» Set of tasks:
1. List the five items that the abstract on strontium(II) removal names in parentheses, after the word "containing", as part of the adsorption behaviors investigated for Sr2+.
2. Does each of these statements agree with the abstract on strontium(II) removal: (a) attapulgite has its silanol groups in the bulk; (b) the attapulgite was taken out in a step after the coating; (c) the structural characteristics of S-IIP were discussed in detail? Reply yes or no to each and quote the deciding words exactly.

An ion-imprinted polymer based on palygorskite as a sacrificial support for selective removal of strontium(II)
Graphical Abstract
► Attapulgite is a hydrated octahedral layered magnesium aluminum silicate mineral which have siloxane groups in the bulk and silanol groups on its surface. It is available to be a support in surface-imprinting technique because of its particular intensity, special structure, stable chemical property and abundant raw materials. ► Then a new approach was used to synthesize a novel ion-imprinted polymer (IIP) based on surface ion-imprinting technique with attapulgite as a sacrificial-support material and chitosan incorporated sol–gel process. During this process, attapulgite as a support material was coated with a pre-polymerization ion-imprinting mixture. In a following step, the attapulgite was dissolved and removed, resulting in hollow spherical beads (S-IIP) with greater surface area and pore volume. Subsequently, the adsorption behaviors of S-IIP and non-imprinted polymer (NIP) for Sr2+ (containing adsorption parameters, isotherms, kinetics, thermodynamics, and selective recognition) were investigated, the structural characteristics and imprinting mechanism of S-IIP were discussed in detail. ► A model for selective removal of target radioelements could be set up according to the results.

» Records supplied:
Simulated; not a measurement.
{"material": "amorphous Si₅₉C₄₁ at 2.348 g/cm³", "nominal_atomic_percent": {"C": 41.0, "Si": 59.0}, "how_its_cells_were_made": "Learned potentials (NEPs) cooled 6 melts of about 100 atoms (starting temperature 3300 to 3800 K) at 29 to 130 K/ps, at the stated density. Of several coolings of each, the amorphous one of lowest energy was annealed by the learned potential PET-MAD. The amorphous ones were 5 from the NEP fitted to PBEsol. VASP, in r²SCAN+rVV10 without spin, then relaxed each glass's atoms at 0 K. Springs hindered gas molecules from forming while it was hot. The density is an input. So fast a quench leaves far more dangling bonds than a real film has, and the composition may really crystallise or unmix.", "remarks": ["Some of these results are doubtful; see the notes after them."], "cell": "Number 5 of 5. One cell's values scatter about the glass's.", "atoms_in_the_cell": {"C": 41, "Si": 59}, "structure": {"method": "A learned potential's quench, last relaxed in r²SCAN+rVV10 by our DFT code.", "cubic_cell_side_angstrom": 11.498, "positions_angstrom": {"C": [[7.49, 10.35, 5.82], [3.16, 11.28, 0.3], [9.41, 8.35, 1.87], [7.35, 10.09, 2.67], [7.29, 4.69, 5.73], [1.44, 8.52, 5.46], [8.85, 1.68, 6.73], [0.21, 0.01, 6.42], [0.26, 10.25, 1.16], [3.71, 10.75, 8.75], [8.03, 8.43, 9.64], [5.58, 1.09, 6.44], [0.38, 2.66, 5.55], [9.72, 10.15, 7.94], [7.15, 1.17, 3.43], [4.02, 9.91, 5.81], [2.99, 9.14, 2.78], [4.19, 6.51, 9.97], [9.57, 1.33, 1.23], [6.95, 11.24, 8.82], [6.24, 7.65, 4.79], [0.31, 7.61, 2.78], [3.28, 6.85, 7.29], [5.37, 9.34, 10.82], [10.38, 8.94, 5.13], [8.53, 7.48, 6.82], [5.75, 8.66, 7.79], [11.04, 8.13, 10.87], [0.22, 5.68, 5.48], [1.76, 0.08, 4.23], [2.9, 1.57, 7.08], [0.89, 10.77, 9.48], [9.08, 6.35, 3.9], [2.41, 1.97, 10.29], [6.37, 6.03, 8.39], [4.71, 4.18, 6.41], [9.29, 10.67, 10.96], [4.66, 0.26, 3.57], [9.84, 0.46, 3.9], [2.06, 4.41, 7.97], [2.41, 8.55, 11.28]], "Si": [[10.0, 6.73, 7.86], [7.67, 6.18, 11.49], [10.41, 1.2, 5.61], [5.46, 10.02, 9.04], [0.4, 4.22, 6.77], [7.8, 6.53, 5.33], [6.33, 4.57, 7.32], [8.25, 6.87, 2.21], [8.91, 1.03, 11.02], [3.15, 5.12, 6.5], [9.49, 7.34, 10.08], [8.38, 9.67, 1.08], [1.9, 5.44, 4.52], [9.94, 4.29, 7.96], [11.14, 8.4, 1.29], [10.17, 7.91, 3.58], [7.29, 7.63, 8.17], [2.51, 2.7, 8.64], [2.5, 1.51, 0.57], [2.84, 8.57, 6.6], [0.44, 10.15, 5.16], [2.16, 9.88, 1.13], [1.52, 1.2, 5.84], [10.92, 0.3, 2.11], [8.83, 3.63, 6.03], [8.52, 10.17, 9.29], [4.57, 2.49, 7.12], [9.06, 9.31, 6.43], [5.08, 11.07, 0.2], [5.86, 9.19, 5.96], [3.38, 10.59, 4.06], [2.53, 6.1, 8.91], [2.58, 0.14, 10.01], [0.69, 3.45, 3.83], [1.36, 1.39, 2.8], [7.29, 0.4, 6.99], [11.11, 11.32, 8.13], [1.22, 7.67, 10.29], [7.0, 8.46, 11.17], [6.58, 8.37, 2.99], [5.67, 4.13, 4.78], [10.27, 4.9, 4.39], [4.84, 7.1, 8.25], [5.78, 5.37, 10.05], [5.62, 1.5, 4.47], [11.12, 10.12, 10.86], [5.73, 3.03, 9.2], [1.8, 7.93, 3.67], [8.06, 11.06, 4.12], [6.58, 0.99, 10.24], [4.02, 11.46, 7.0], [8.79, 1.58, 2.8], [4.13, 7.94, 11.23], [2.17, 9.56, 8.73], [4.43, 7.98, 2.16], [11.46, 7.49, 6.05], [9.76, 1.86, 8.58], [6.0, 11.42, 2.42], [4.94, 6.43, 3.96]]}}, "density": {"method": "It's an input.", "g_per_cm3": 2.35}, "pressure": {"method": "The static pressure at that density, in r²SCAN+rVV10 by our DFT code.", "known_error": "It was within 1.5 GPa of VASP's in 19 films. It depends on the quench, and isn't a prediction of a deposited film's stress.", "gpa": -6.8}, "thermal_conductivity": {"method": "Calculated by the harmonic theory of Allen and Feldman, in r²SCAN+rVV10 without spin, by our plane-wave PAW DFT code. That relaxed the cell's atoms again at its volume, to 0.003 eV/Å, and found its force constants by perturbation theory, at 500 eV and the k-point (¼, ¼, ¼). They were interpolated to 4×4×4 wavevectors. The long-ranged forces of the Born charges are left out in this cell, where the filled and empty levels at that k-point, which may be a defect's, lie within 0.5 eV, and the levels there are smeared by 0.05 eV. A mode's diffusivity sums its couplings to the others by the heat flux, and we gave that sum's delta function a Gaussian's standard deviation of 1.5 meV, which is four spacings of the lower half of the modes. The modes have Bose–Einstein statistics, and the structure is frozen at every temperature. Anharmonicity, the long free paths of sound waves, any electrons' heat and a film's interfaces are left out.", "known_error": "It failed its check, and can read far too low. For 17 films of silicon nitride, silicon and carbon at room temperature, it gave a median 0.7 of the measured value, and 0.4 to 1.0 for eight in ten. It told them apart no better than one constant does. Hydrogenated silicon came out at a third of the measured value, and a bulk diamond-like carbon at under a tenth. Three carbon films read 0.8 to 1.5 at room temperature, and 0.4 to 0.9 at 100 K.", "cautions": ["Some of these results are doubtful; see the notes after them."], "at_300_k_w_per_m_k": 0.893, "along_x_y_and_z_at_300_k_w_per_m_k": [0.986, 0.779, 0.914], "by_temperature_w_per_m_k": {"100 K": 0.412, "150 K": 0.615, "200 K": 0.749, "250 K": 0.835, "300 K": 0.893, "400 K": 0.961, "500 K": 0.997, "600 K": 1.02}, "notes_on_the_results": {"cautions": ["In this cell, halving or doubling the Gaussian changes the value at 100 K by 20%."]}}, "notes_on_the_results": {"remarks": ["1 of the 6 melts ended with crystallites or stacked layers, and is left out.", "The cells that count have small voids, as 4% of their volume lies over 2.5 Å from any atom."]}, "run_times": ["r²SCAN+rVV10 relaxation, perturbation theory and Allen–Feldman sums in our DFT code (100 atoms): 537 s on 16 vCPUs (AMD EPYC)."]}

---

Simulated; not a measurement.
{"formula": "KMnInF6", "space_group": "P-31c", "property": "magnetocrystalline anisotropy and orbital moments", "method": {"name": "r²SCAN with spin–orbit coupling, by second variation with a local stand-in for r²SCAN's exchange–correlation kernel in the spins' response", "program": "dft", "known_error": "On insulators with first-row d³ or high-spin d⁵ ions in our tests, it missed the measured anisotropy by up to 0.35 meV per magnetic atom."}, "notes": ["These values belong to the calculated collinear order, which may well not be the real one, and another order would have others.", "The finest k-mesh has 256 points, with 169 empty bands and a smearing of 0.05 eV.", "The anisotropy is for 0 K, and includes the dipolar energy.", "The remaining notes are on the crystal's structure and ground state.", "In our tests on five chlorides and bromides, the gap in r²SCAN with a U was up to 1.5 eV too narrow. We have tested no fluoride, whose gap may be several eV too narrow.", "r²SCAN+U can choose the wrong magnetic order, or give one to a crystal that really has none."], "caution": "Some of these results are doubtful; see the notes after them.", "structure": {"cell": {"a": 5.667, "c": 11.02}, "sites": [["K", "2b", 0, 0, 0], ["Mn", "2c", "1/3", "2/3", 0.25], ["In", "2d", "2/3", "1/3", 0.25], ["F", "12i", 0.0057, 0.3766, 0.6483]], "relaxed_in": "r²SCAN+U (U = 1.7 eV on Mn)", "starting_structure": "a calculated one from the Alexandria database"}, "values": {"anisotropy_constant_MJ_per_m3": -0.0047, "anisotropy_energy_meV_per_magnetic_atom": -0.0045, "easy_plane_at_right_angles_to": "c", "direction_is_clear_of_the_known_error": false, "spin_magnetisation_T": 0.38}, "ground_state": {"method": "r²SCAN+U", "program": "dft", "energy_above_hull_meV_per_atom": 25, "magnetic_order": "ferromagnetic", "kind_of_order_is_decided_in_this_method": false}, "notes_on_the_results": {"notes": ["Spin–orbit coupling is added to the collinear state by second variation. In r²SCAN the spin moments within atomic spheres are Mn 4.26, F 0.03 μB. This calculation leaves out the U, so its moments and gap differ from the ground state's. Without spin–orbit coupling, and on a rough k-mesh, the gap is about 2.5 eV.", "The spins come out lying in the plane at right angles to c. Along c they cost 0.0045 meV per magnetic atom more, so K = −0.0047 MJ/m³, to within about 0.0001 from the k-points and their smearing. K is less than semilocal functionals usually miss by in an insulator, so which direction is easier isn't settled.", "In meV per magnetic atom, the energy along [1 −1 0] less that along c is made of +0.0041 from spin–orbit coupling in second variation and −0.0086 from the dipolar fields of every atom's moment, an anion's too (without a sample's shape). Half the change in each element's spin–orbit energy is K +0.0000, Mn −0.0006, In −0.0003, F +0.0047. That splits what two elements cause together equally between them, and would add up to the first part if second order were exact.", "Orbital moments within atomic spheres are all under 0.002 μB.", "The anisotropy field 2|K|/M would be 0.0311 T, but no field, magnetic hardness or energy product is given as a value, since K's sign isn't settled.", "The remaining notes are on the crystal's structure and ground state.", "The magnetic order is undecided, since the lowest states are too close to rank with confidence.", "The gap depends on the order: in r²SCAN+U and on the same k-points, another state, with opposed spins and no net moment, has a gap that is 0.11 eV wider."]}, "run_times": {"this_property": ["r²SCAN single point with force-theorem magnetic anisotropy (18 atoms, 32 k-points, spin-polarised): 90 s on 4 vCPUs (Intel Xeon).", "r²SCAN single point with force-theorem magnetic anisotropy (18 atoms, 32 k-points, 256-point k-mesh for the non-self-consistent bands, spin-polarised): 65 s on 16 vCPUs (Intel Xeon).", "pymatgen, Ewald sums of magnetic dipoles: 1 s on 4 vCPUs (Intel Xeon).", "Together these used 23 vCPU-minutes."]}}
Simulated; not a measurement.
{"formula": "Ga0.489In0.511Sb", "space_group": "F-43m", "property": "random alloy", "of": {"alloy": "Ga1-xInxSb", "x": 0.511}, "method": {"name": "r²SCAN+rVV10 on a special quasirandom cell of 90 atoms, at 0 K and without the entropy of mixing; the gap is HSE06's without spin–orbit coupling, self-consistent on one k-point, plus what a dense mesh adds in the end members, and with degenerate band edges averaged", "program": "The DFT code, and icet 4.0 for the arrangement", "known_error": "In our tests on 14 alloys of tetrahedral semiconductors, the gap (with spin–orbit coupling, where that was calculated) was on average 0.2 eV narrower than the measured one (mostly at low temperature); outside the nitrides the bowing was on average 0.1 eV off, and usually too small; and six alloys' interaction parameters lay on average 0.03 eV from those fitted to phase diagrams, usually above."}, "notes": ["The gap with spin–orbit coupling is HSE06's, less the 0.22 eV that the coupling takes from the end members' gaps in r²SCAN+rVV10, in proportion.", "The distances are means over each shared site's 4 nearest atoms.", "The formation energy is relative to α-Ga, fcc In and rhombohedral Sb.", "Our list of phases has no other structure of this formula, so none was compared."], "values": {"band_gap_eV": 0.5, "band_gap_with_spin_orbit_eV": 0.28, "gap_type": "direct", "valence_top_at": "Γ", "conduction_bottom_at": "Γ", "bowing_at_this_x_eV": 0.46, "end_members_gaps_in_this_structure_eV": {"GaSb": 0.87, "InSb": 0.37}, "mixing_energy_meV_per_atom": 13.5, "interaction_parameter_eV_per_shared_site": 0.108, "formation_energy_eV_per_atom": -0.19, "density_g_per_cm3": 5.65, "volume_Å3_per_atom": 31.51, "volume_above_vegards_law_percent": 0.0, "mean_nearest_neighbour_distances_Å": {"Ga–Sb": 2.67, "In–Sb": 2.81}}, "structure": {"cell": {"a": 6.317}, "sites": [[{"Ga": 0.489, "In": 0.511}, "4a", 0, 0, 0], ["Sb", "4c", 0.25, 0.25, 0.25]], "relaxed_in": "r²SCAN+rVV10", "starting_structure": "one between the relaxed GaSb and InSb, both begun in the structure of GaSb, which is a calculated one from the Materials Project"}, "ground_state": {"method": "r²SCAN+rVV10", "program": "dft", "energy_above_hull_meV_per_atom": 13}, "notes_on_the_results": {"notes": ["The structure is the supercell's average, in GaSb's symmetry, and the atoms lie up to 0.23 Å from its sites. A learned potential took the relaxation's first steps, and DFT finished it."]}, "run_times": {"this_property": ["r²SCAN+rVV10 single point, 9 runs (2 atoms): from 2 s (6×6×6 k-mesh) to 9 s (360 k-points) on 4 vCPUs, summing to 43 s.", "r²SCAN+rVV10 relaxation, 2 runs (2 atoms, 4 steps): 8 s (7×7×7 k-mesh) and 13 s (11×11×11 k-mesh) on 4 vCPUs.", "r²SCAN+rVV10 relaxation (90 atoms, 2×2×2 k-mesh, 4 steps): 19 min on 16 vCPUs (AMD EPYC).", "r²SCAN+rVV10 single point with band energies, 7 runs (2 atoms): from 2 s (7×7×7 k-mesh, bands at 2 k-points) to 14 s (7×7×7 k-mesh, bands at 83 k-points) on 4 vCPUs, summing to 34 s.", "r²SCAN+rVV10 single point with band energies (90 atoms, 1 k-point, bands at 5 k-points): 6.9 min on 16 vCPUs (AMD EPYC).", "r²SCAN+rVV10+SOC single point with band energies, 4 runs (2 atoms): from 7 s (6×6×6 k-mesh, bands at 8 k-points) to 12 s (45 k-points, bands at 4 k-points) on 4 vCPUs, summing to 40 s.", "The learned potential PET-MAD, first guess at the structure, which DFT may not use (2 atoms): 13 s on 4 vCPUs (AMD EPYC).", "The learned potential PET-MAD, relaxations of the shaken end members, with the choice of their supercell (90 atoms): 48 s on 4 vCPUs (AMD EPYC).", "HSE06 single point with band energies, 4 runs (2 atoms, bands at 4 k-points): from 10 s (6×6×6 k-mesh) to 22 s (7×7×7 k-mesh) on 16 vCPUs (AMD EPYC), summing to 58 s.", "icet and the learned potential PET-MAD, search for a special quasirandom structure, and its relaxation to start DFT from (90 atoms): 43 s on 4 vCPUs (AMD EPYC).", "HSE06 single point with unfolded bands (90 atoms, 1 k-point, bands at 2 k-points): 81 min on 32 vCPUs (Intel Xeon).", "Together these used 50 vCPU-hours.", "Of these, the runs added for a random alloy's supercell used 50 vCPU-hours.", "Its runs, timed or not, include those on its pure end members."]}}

...

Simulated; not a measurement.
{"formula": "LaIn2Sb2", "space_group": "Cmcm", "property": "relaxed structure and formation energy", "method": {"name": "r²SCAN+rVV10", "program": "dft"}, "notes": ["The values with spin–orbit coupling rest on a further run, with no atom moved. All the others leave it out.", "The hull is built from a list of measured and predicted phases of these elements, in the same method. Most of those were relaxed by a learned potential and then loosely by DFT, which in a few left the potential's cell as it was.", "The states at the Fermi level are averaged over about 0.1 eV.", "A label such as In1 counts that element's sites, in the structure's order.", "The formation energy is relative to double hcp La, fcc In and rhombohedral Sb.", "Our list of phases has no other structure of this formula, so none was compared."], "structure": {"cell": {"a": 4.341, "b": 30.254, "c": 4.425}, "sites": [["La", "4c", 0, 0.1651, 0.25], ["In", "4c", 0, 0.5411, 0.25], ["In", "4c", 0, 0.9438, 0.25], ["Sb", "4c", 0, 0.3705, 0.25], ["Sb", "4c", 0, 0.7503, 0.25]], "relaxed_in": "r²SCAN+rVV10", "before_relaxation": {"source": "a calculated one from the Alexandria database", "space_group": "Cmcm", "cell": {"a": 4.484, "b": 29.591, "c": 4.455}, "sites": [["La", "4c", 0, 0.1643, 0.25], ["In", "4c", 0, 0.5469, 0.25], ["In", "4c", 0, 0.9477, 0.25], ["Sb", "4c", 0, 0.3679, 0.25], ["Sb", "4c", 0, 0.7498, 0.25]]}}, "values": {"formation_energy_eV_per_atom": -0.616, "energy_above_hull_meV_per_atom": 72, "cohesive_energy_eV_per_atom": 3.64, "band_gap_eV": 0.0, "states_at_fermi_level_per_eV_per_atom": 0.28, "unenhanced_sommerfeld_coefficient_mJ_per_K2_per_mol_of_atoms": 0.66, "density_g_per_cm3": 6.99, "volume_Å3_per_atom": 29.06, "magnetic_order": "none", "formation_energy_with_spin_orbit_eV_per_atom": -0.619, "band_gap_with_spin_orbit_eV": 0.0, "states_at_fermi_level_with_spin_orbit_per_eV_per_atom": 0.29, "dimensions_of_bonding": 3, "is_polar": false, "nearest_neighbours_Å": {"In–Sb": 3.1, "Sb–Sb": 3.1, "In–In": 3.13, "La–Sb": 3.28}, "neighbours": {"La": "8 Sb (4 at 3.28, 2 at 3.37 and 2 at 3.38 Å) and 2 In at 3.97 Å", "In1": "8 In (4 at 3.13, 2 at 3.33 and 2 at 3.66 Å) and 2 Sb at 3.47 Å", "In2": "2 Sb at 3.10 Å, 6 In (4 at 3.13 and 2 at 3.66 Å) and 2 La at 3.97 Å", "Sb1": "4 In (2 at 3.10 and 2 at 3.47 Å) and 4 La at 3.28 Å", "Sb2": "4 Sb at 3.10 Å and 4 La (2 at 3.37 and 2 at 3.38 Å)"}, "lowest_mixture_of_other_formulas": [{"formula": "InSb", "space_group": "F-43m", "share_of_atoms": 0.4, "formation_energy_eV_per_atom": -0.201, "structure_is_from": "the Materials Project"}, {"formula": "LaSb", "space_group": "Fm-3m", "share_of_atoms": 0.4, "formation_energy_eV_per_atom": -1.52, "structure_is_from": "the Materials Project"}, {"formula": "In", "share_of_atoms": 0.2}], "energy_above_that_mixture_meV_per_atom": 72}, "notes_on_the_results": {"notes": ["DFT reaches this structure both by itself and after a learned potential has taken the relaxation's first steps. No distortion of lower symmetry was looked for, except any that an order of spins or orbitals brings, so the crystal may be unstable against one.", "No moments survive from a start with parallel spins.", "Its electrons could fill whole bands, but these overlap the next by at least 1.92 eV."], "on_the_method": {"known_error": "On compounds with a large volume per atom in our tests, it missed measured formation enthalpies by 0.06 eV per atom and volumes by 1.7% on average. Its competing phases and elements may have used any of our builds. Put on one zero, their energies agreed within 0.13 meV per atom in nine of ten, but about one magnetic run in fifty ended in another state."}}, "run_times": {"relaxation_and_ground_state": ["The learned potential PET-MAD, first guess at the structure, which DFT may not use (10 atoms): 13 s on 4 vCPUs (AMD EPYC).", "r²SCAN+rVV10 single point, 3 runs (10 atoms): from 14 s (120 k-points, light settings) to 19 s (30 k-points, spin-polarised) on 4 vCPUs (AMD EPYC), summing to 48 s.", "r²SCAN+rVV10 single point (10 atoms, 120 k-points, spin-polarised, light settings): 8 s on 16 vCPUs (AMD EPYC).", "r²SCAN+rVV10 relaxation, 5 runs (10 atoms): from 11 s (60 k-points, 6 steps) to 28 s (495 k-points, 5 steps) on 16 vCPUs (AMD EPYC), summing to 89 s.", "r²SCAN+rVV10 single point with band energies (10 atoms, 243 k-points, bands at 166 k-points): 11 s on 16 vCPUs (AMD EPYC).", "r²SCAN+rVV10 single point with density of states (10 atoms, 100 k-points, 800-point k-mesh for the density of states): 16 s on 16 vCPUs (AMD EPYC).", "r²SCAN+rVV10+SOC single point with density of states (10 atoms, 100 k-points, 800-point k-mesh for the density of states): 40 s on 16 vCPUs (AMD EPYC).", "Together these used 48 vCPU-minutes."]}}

» Expected responses:
1.
- adsorption parameters
- isotherms
- kinetics
- thermodynamics
- selective recognition

2.
(a) No: "siloxane groups in the bulk and silanol groups on its surface"
(b) Yes: "In a following step, the attapulgite was dissolved and removed"
(c) Yes: "the structural characteristics and imprinting mechanism of S-IIP were discussed in detail"